Influencer marketing is a type of marketing that uses popular individuals to drive a brand message, product or service. Influencers are hired to promote this brand on their own platforms to their own audience. Social media has allowed this marketing strategy to be implemented virtually anywhere in the world. Famous athletes, models, actors, musicians or public figures can advertise a brand or product on their own Twitter or Instagram account with a click of a button.
With the practice of influencer marketing also comes the debate of social responsibility. Do these influential individuals have a responsibility to their audience and their followers? Or is what they are promoting simply a business deal?
Fyre Festival Flop
One of the biggest flops of influencer marketing in the last few years was the Fyre Festival. This event was advertised to be a luxury music festival for two weekends in April and May 2017 on the island of Great Exuma in the Bahamas. However, it quickly turned into chaos. This festival was organized by Fyre Media founder Billy McFarland and rapper Ja Rule. The marketing and advertising efforts surrounding this event focused on the use of influencer marketing by using figures such as Kendall Jenner, Bella Hadid, Emily Ratajkowski and other models.

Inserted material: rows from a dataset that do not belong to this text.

Compound; Case; Method; Remark; Result
Mo(110) (clean surface); ordered monolayer of the thiol C11H22S (R-SH → RS* + ½ H2, R = undec-10-enyl); BEEF-vdW on rev-vdW-DF2 geometries; "not checked against measurements; a small difference, which magnifies errors"; "grafting energy per additional molecule between grafting densities of 3.58 and 4.09 nm⁻² (negative = favourable) -2.3 eV; grafting energy per additional molecule between grafting densities of 4.09 and 4.77 nm⁻² (negative = favourable) -2.7 eV"
AlN (aluminum nitride); substitutional Mo impurity at the Al site, orientation-averaged, defect charge +1, spin moment 2 μ_B, concentration 1·10²⁰ cm⁻³, neglecting scattering by free electrons and holes; r²SCAN + T-matrix and Boltzmann transport; "this method missed its lab check on dopants that give free carriers; the defect's scattering is probably a little low; leaves out scattering by the defect's spin or reorientation"; "relative decrease in lattice thermal conductivity κ_L at room temperature 61 %; increase in thermal resistivity at room temperature 4.6 m K/kW"
amorphous HfO2 with 6.7 OH/nm²; "reaction O-[C4H12NSi]* + HfCp(NMe2)3 → O-Hf(C5H5)(NMe2)2* + [C4H12NSi]NMe2 (HfCp(NMe2)3 = (cyclopentadienyl)tris(dimethylamido)hafnium) at a full inhibitor layer of bis(dimethylamino)dimethylsilane (bound by SiMe2(NMe2)2 + H* → SiC4H12N* + C2H7N; 1.7 per nm²), less one molecule per cell,, 10 Pa gas pressure, 1.19 nm² cell"; transition-state theory on ωB97M-V//r²SCAN+rVV10; "not checked against measurements; from a constrained structure, not a true saddle; one patch of a glass that a learned potential made; with estimated vibrations"; "log10 of the net rate per site in s⁻¹ at 150 °C, for this reaction in the absence of competing ones -15.7; log10 of the net rate per site in s⁻¹ at 250 °C, for this reaction in the absence of competing ones -12.0; log10 of the net rate per site in s⁻¹ at 350 °C, for this reaction in the absence of competing ones -11.2"
polar orthorhombic Hf0.5Zr0.5O2 (space group 29) with a cation-site Ti fraction of 6.25%; film constrained in plane to the (111) net of the polar phase, biaxially strained by -1%, own lowest-energy orientation, alloy modeled by one Hf15Zr15Ti2O64 SQS; r²SCAN; not checked against measurements; calculated bandgap (counting any defect levels) 3.42 eV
Computed values

| crystal | space group | case | theory | remark | result |
|---|---|---|---|---|---|
| AlGa3Ge4O14 | P1, #1 | - | r²SCAN | - | mean atomic volume 11.9 Å3/atom |
| MgSc3Ni2 | P4/mmm, #123 | Ca_Mg, Ca doping level: 25% | LDA | - | density of electronic states g(E) within roughly 0.4 eV on either side of the Fermi level 0.883 states/eV per atom |
| CoTeO3 | Pnma, #62 | (001) face, 5.3 Å thick | PBEsol+DMFT | not the ground state | largest local d moment surviving at long times in the paramagnet 2.877 μB; largest equal-time local magnetic moment of any d shell 2.905 μB |
| Cd3Zn3S4Se2 | C2, #5 | (100) face, 18.1 Å thick | EV93 | - | EA 3.50 eV |
| H2MnAsO5 | C2/c, #15 | V_Mn×, 36-atom supercell | PBEsol+DMFT | not the ground state | largest local d moment surviving at long times in the paramagnet 2.985 μB; largest equal-time local magnetic moment of any d shell 3.173 μB |
| ZrSn2S6 | P-31m, #162 | - | rVV10 | - | bulk modulus B 34 GPa |
| ordered Ga0.25Al0.75As | P3m1, #156 | V_Al× (site 6 of 6), 64-atom supercell, elemental reference states | r²SCAN | - | E_form 4.30 eV |
| TaIrZn2 | F-43m, #216 | (110) face, 6.5 Å thick | WC | - | work function Φ 4.62 eV |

{"formula": "monoclinic HfO2", "sg": "P21/c", "case": "Os on Hf's site, net spin 2 μB at charge +2 and 3 μB at charge +1", "xc": "HISS", "remark": "a lower electronic state was found; the carrier changes its orbital on the way; the host also self-traps holes; from an extrapolated curve; such barriers missed their lab check, and real ones can be far lower", "classical capture barrier from the configuration-coordinate curves (hole capture at charge +1) [eV]": 0.00}
{"formula": "4H-SiC", "sg": "P63mc", "case": "vanadium (V, which isn't a vacancy) on Si's site, on the quasi-cubic site of Si, net spin 1 μB at charge 0 and 2 μB at charge -1", "xc": "HSE06 hybrid DFT", "remark": "from an extrapolated curve; such barriers missed their lab check, and real ones can be far lower", "classical capture barrier from the configuration-coordinate curves (hole capture at charge -1) [eV]": 1.79}
{"formula": "GaN (gallium nitride)", "case": "Va(N)-Si(Ga) pair, total magnetization (μB): 1 for q = +1, 0 for q = 0", "xc": "HISS", "remark": "the pair isn't bound at some charges; such barriers missed their lab check, and real ones can be far lower", "classical capture barrier from the configuration-coordinate curves (electron capture at charge +1) [eV]": 0.02, "Marcus capture barrier (electron capture at charge +1) [eV]": 0.02, "classical capture barrier from the configuration-coordinate curves (hole capture at charge 0) [eV]": 1.96, "Marcus capture barrier (hole capture at charge 0) [eV]": 1.45}
{"formula": "Ge (germanium)", "case": "Va(Ge), total magnetization (μB): 1 for q = -3, 0 for q = -4", "xc": "DD-r²SCAN", "remark": "one charge would lose its carrier to a band; such barriers missed their lab check, and real ones can be far lower", "classical capture barrier from the configuration-coordinate curves (electron capture at charge -3) [eV]": 0.03, "Marcus capture barrier (electron capture at charge -3) [eV]": 0.03, "Marcus capture barrier (hole capture at charge -4) [eV]": 1.91}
First-principles data

Formula	Symmetry	Case	experimental value	Theory	Remark	Result
monoclinic CuP₂ (copper diphosphide)	P2₁/c	(010)-plane biaxial strain: -0.5%	-	DFT (PBE)	doubtful	(010) out-of-plane strain 0.464 %
orthorhombic GeSi₉	Imm2	-	-	GFN1-xTB (tight binding)	-	m_e* 0.37 m₀
L10 AuAg	-	under uniaxial strain of -1.5% in the [100] direction	-	MACE-MPA-0 (machine-learned potential)	-	E(ε) − E(0) 1.068 meV atom⁻¹; uniaxial tensile stress (negative in compression) -1.333 GPa
trigonal SnPt₂S₆	P-3m1	(0001)-plane biaxial strain: +2%	-	DFT-LDA	doubtful: the gap is so narrow that the bands may be crossed or inverted	calculated direct gap E_g,dir 0.943 eV
PbO	-	sheet, -1.5% uniaxial strain in its plane, at right angles to a shortest lattice vector	-	HSE06@PBE	-	calculated direct gap E_g,dir 3.538 eV
NbZr3O8	Pmm2	-	-	SevenNet-0 (machine-learned potential)	-	cell volume per atom 11.6 Å³ per atom
monoclinic ScAlN₂	C2/m	(010)-plane biaxial strain: -0.8%	-	DFT (PBEsol)	-	longest N–X distance (X = first-shell neighbor) 2.226 Å; (010) out-of-plane strain 0.350 %
tetragonal Ti₂NbN₃	I4/mmm	(001)-plane biaxial strain: +2.4%	-	DFT (PBEsol)	-	cell parameter a 3.096 Å; c-axis length 12.67 Å; density ρ 6.309 g/cm3; average nearest-neighbor distance ⟨d_NN⟩ 2.081 Å; minimum distance from Nb to its nearest neighbors 2.149 Å; longest Nb–X distance (X = first-shell neighbor) 2.189 Å
rhombohedral Cd₂SnGeO₆	R3	-	-	DFT (PBE)	-	m_e* 0.14 m₀
alpha-Bi₂SeO₅	-	(100)-plane biaxial strain: -1.5%	-	r²SCAN+D4	-	m_e* 0.72 m₀
trigonal Nb₂Mo₂S₅Se₃	P3m1	-	-	PBE+D3(BJ)	-	cell volume per atom 18.9 Å³ per atom
K5Cl4I	R-3m	-	-	vdW-DF-cx	-	compression modulus 16 GPa
rock-salt SrS	Fm-3m	-	zone-centre TO phonon = 185 cm⁻¹	r2SCAN meta-GGA	without LO-TO splitting	highest optical phonon frequency at Γ 185 1/cm
tetragonal Ba₂CuTeO₆	I4/mmm	-	-	DFT (PBE)	-	calculated bandgap energy 0.00 eV
hexagonal WMoCo₆	P-6m2	under uniaxial strain of +1.5% in the [11-20] direction	-	SevenNet-0 (machine-learned potential)	-	cell volume per atom 11.6 Å³ per atom
orthorhombic PbZrO₃ (lead(II) zirconate)	Amm2	(001)-plane biaxial strain: -2%	-	HSE06@PBE	-	calculated direct gap E_g,dir 4.137 eV
orthorhombic In₄N₃As	Amm2	(010)-plane biaxial strain: -1%	-	GFN1-xTB (tight binding)	-	cell volume per atom 19.2 Å³ per atom
tetragonal Ru₂CoPd	P4/mmm	-	-	DFT (PBE)	-	density ρ 11.40 g/cm3; average nearest-neighbor distance ⟨d_NN⟩ 2.588 Å; cell parameter a 2.656 Å; c-axis length 7.584 Å; ⟨d⟩ from the Ru site to its 13 NNs 2.730 Å
WS₂ (tungsten(IV) sulfide)	-	two-dimensional structure	-	r2SCAN meta-GGA	-	maximum zone-centre phonon frequency ω_max of the modelled cell 436.6 1/cm
monoclinic CoPdGeSi	Pm	-	-	WC	-	density of states N(E) averaged over approximately E_F ± 0.2 eV 0.378 states/eV per atom
trigonal Mg₄S₂SeTe	P3m1	-	-	DFT (PBE)	-	hole eff. mass (directional harmonic avg.) 0.486 m₀; Voigt–Reuss–Hill shear modulus 15.89 GPa; polycrystalline Young's modulus (Hill) 42.69 GPa; elastic stiffness constant C11 69.34 GPa; elastic stiffness constant C12 36.34 GPa
cubic perovskite rubidium magnesium trifluoride	-	-	-	DFT (PBEsol)	-	calculated bandgap energy 7.12 eV
rhombohedral NaNbN₂	R-3m	under uniaxial strain of +1% in the [1-100] direction	-	PBE0@PBE	-	calculated direct gap E_g,dir 3.086 eV
inverse Heusler Ti₂CoSi	-	-	-	DFT (PBE)	without LO-TO splitting	highest optical phonon frequency at Γ 324 1/cm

During the opening weekend of the festival, the event experiences a plethora of difficulties. There were many issues relating to the food, room accommodations, artist relations and security. Eventually, Fyre Festival was “indefinitely postponed” after people had already arrived. Commotion surfaced after individuals found plastic tents and prepackaged sandwiches instead of the luxury villas and gourmet meals. The state of the festival did not satisfy the ticket-payers who paid thousands of dollars for admission.
At the end of this chaotic whirlwind of disappointment, the organizers faced 8 lawsuits of defrauding ticket buyers. Not only did the organizers face difficulties, but influencer celebrities who advertised it were put in the line of fire.
The Fyre Festival flop raised questions about the social responsibility of the influencer marketers. Celebrities who were featured in Fyre advertisements and posted on their personal pages faced ridicule after the event quickly failed.
Forbes features a video series titled “The Business of Influence” and one of the episodes reviews social responsibility specifically relating to the Fyre Festival.
“Is it your responsibility as a consumer to be more discerning? Or is it the responsibility of the influencer to know what they are selling? Or both?”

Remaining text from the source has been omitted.